March 16, 2011

[Strategizing] Fighting Sarah Palin's Conception of 'Sound Science'

In December 2009 Sarah Palin wrote an op-ed for the Washington Post titled "Sarah Palin on the Politicization of the Copenhagen Climate Conference", where she basically argued that the USA should boycott the international climate change negotiations because the science on climate change wasn't 'credible' (she doesn't deny the existence of climate change; she merely doesn't believe humans play any role in exacerbating these changes). She claims that we now have 'proof' that the science isn't credible because of the so-called 'Climategate' email scandal at the University of East Anglia.

Now, there are a number of ways to respond to Palin, aside from just tuning out and avoiding her annoying hypocritical political diatribes. For one, it's not difficult to demonstrate how insignificant the East Anglia email 'scandal' is in the context of the overall global scientific effort to understand the human contribution to climatological change (see the Huffington Post's article about this here). Nor it it difficult to identify numerous problems of logic within Palin's reasoning about why Copenhagen should be boycotted (a good response to Palin's op-ed can be found in Marc Ambinder's annotated rebuttal in The Atlantic Monthly).

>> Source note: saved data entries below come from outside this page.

Calculated properties

cubic TlInBr2 in No. 225
functional: DFT-HSE06
theoretical band-gap energy: 1.89 eV

hexagonal AsI3 (arsenic triiodide) in No. 194
functional: DFT-HSE06
theoretical band-gap energy: 2.02 eV
experimental value: AsI3 (R-3): band gap = 2.54 eV (single crystal, linear extrapolation to 0 K)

Computed values

## Mg4TeSe3 in #160, neutral Se vacancy (V_Se), Se-rich
r²SCAN+rVV10 results
ΔEf: 4.59 eV

## BiNiO(AsO4) in #14, neutral Ni vacancy (V_Ni), Ni-rich
r²SCAN+U results
ΔEf: 5.27 eV

## BiCuTe2 in P3m1, neutral Te vacancy, Te-rich
r²SCAN+rVV10 results
ΔEf: 1.91 eV

## ScTi2N2 in #12, neutral N vacancy (V_N), N-rich
r²SCAN results
ΔEf: 4.37 eV

## ErPtSi in #62, neutral Pt vacancy (V_Pt), Pt-rich
r²SCAN results
ΔEf: 3.43 eV

## Nd4Cu2O7 in #12, neutral O vacancy (V_O), O-rich
r²SCAN results
ΔEf: 4.75 eV

## Ag3SbO4 in #91, neutral O vacancy (V_O), O-rich
HSE results
ΔEf: 1.90 eV

## Pt2SnSb2Te in #4, neutral Sb vacancy (V_Sb), Sb-rich
r²SCAN results
ΔEf: 1.79 eV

At the r²SCAN+U+rVV10 shifted to the HSE06 gap level, MnGeO2Br in P2_1/m shows a n (λ = 589 nm, E at 36° to c) of 2.72, a refractive index along the b axis at 589 nm of 1.21 and a refractive index at 589 nm for light polarized at 51° to a of 2.15.
According to r²SCAN shifted to the HSE06 gap, Ba3Sn2 in P4_32_12 has a n⊥c (λ = 589 nm) of 3.57 and a RI at 589 nm (along c) of 3.13.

However, some might say that a more successful critique lies in exposing Palin's understanding of science as some totally objective, apolitical monolithic 'truth' that exists out there devoid from prevailing social relations and politico-economic realities. In other words, the response to Palin should not be to bombard her (and her throngs of misguided followers) with more of the very scientific evidence that she's bound to find faulty regardless of its 'prestige'; rather, the best response to Palin is to acknowledge the obvious nature of her statement that the science is in many ways political, while at the same time making efforts to exemplify how this 'knowledge' about the anthropogenic influence on climate change, while imperfect, is still pretty darn good! It's actually the best we've got. It's good enough, we might add, to do something about it (including sending our political leaders to international conferences).

I believe this is what the constructivist geographer David Demeritt would argue. In a 2001 article in the Annals titled "The Construction of Global Warming and the Politics of Science," Demeritt calls for "a more reflexive politics of climate change and of scientific knowledge based on active trust" (307). He makes quite a complicated argument; at first he comes across as a skeptic as he highlights numerous flaws with the way climatic models provide numerous venues for scientists to hide the complicated web of social politics and relations that shape their very models.  But then he comes around, showcasing his broader purpose in exposing the political nature of climate science, and how he believes we should respond to skeptics who view science as solid gold (I quote at length from p. 329):
The proper response to public doubts is not to increase the public's technical knowledge about and therefore belief in the scientific facts of global warming. Rather, it should be to increase public understanding and therefore trust in the social process through which those facts are scientifically determined. Science does not offer the final word, and its public authority should not be based on the myth that it does, because such an understanding of science ignores the ongoing process of organized skepticism that is, in fact, the secret of its epistemic success. Instead scientific knowledge should be presented more conditionally as the best that we can do for the moment. Though perhaps less authoritative, such a reflexive understanding of science in the making provides an answer to the climate skeptics and their attempts to refute global warming as merely a social construction.
Had this advice (which it should be noted was available a whole 8 years before the so-called 'climategate' scandal) been followed, it is possible that we could be a whole lot more productive at these international negotiations. The science is never going to be perfect, and the scientists need to be blatant about this fact. And yet, after four assessments by the IPCC and other research units, some absolutely impressive work has been done. In the face of this impressive work (despite all its flaws and imperfections) there lies plenty of good reason to confront the issue of climate change and tackle some of the ways in which we know* that human activities are exacerbating/influencing some of the processes of the Earth system - even if, through democratic political negotiation, we decide that our confrontation efforts should be more reactive (through adaptation) than preemptive (through mitigation).


* Of course we'll never 'know' anything with 100% certainty, but for all intent and purpose, the certainty we do have is enough to warrant action.